The conditions in which Ennahad was founded were very similar to those in which other Muslim Brotherhood organizations in other countries were founded. Like other Brotherhood offshoots, Ennahda likes to claim that it was founded in reaction to rampant political oppression and economic deterioration.
At its beginnings, the movement was very similar to the Sufis and, at times, the Salafists. This was, however, substituted with the Muslim Brotherhood ideology which does not mind the use of violence to effect change. The movement adopted the thoughts of Sayyed Qotb, Hassan al-Banna and Pakistani scholar Syed Abul A’la Maududi.
Third, position of Ennahda toward the overthrow of the Brotherhood in Egypt and the effect of this overthrow on the movement in Tunisia
Ennahda and its leader, Rached Ghannouchi, strongly denounced the ousting of Muslim Brotherhood president Mohamed Mursi in Egypt, following the 2013 uprising. They described his ousting as a “military coup”. Ghannouchi even rejected the designation of the Muslim Brotherhood as a “terrorist” movement. The movement, he said, rejects all forms of violence. Abdelfattah Mourou, Ennahda’s deputy head, participated in a meeting organized by the International Organization of the Muslim Brotherhood in the northeastern Pakistani city of Lahore. During the meeting, organization members discussed the reasons behind the downfall of the Muslim Brotherhood rule in Egypt.
The overthrow of the Muslim Brotherhood regime in Egypt was shocking to almost all Islamist movements, Ennahda included. One of the reasons this happened was that there were similarities between political conditions in Egypt and Tunisia, especially since the eruption of the Arab Spring uprisings.
The post-Brotherhood downfall shock was one reason why Ennahda did not field a candidate in the Tunisian presidential election in 2014. The movement did not back any presidential candidate either.

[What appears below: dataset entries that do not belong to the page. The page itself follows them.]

α-germanium(II) telluride (11-20) surface, 8.3 Å film | RPBE | conduction band minimum below the vacuum level: 3.68 eV [experimental value: GeTe (R3m): electron affinity = 4.2 eV (2e+20 carriers per cm³, from Al-Al2O3-GeTe junction, tunnelling)]
C16 Zr2Ni [I4/mcm], (101) surface, 6.1 Å film | PBE | mean NN distance: 2.620 Å | film thickness (nucleus to nucleus): 4.557 Å | min. internuclear distance: 2.563 Å
rhombohedral TaSTe [R3m], two-dimensional crystal, 2 layers | LDA (VWN) | density of states within about 0.2 eV of the Fermi energy: 0.760 states/eV per atom
rhombohedral Zr₃Si₃N₈ [R3], neutral Zr-site vacancy (V_{Zr}), 28-atom cell, from the pure elements | r²SCAN (remark: doubtful: it includes the strain energy of another functional's geometry) | defect formation enthalpy ΔHf: 11.12 eV
orthorhombic WMoO₄ (010) surface [Cmmm], 3.5 Å film | PBE | E_vac − EF: 5.53 eV
4Ha-niobium(IV) selenide | PBEsol (remark: doubtful) | density of states within about 0.4 eV of the Fermi energy: 0.693 states/eV per atom
rhombohedral AlInN₂ (11-20) surface [R-3m], 4.6 Å film | LDA | E_vac − EF: 4.78 eV
monoclinic Ta₂WCN₂ [Pm] | PBEsol | V/N: 10.6 A^3/atom
sinoite (disilicon dinitride oxide), (010) face, 11.0 Å film | r²SCAN | surface energy: 2.27 J/m²
monoclinic Na₅InSe₂S₂ [P2₁] | vdW-DF-cx | V/N: 25.2 A^3/atom
monoclinic In₆P₂As₃Sb [Cm] | r²SCAN | V/N: 28.6 A^3/atom
hexagonal niobium(IV) carbide (NbC) [P6₃/mmc], (11-20) face, 6.2 Å film | r²SCAN | E_vac − EF: 3.84 eV [experimental value: NbC (Fm-3m): work function = 4.02 eV (298 K)]
orthorhombic Sr₃Sn₂O₇ [Cmcm], Sn-site Sb (Sb_{Sn}), 1 in 4 | LDA | calculated largest Eg near the Fermi energy: 1.640 eV | calculated HOMO-LUMO gap: 0.000 eV
monoclinic BaNCSCl [P2₁/m] | PBE0@PBE | calculated bandgap energy: 5.93 eV
monoclinic BaLa₂Cl₈ (100) surface [C2/m], 8.4 Å film | PBEsol | mean NN distance: 2.837 Å | film thickness (nucleus to nucleus): 7.615 Å | min. internuclear distance: 2.767 Å
monoclinic PTeAsSe₂ [Cm] | LDA (remark: doubtful: the gap is so narrow that the bands may be crossed or inverted) | calculated bandgap energy: 0.12 eV
rock salt yttrium monobismuthide (001) surface [Fm-3m], 9.5 Å film | r²SCAN+rVV10 (remark: doubtful: it includes the strain energy of another functional's geometry) | surface energy: 0.68 J/m²
NiCu [Pm-3m], Ge substituting for Cu, 25% Ge | PBEsol | cell parameter a: 2.805 Å | average distance from the dopant site to its 8 nearest neighbors: 2.429 Å | per-atom volume change ΔV/V0: 2.146 %
Ta2Si [I4/mcm], (101) surface, 5.9 Å film | r²SCAN (remark: doubtful: it includes the strain energy of another functional's geometry) | surface energy: 2.76 J/m²
cubic Hg₄Te₃Se [P-43m] | PBE | highest phonon frequency at q = 0 for the cell used in the calculation: 135.9 cm^-1 | energy relative to the composition-weighted average of HgSe and HgTe in their F-43m forms: 8.116 meV per atom
trigonal tantalum disilicide (TaSi₂) [P3₂12], Si-site Ge (Ge_{Si}), 1 in 18 | PBEsol | density of states within about 0.4 eV of the Fermi energy: 0.310 states/eV per atom
trigonal Zn₃S₂Se [P3m1], Se-site Bi (Bi_{Se}) (site 1 of 2), 1 in 8 | PBE (remark: doubtful: the moment doesn't fit the electron count, so bands are partly filled on this k-mesh) | calculated HOMO-LUMO gap: 0.000 eV
monoclinic ZrTiGe₂Si₂ (100) surface [C2], 8.7 Å film | PBEsol | surface energy: 1.65 J/m²
trigonal TiCoGe [P31m] | LDA (remark: doubtful: it includes the strain energy of another functional's geometry) | heat of formation: -0.69 eV per atom
chalcopyrite lithium indium ditelluride (110) surface, 6.9 Å film | PET-OMat-S (machine-learned potential) | surface energy: 0.29 J/m²
Cs5RbO2Br2 [I4/mmm] | PBE (remark: doubtful: the gap is so narrow that the bands may be inverted) | directionally averaged hole effective mass (harmonic mean): 0.896 m0
Cs4PdPtC4 [P-3m1], Ba substituting for Cs (15-fold site), 8.33% Ba | PBE | cell parameter a: 5.696 Å | c-axis length: 10.54 Å | average distance from the dopant site to its 15 nearest neighbors: 3.737 Å | per-atom volume change ΔV/V0: -2.091 %
Ga2Al2SnO8 [C2/m] | PBE | calculated largest Eg near the Fermi energy: 2.498 eV | calculated HOMO-LUMO gap: 2.498 eV
BiSbSeTe2, sheet | PBEsol (remark: doubtful) | conduction band minimum below the vacuum level: 4.75 eV
trigonal In₂Ga₂Se₃Te [P3m1], neutral Se-site vacancy (V_{Se}) (site 1 of 3), 32-atom cell, from the pure elements | PBE+D3(BJ) | defect formation enthalpy ΔHf: 2.29 eV
rhombohedral Ge₄SnSiN₈ [R3m], neutral Si-on-Ge antisite defect (Si_{Ge}) (6-fold site), 28-atom cell | AM05 | calculated largest Eg near the Fermi energy: 1.388 eV | calculated HOMO-LUMO gap: 1.388 eV
triclinic Tl₂BiSbTe₄ [P-1], Tl-site Zn (Zn_{Tl}), 1 in 8 | PET-OMAD-S (machine-learned potential) | energy of substitution: 0.79 eV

The backward move Ennahda took on the Tunisian political stage was a direct ramification of the downfall of the Muslim Brotherhood in Egypt. The movement even claimed that it had nothing to do with the Brotherhood in order to evade growing public anger against the Brotherhood. Ghannouchi even criticized the International Organization of the Muslim Brotherhood.
Fourth, whether claims by Ennahda that it cut off its ties with the Brotherhood are sincere
Ennahda held its General Congress on May 20, 2016 to declare its separation from the Brotherhood. The movement founded its Ennahda Party and declared the separation of the movement from the party.
The branch of the Muslim Brotherhood in Jordan welcomed the new move on Ennahda’s part. In Egypt, the same move was totally overlooked. The International Organization of the Muslim Brotherhood did not care about the same move either.
By taking the new measures, Ennahda wanted to avoid clashes with the Tunisian society and state.
It also wanted to go hand in hand with regional changes, especially in Egypt, Syria and Libya where political Islam turned into a losing force.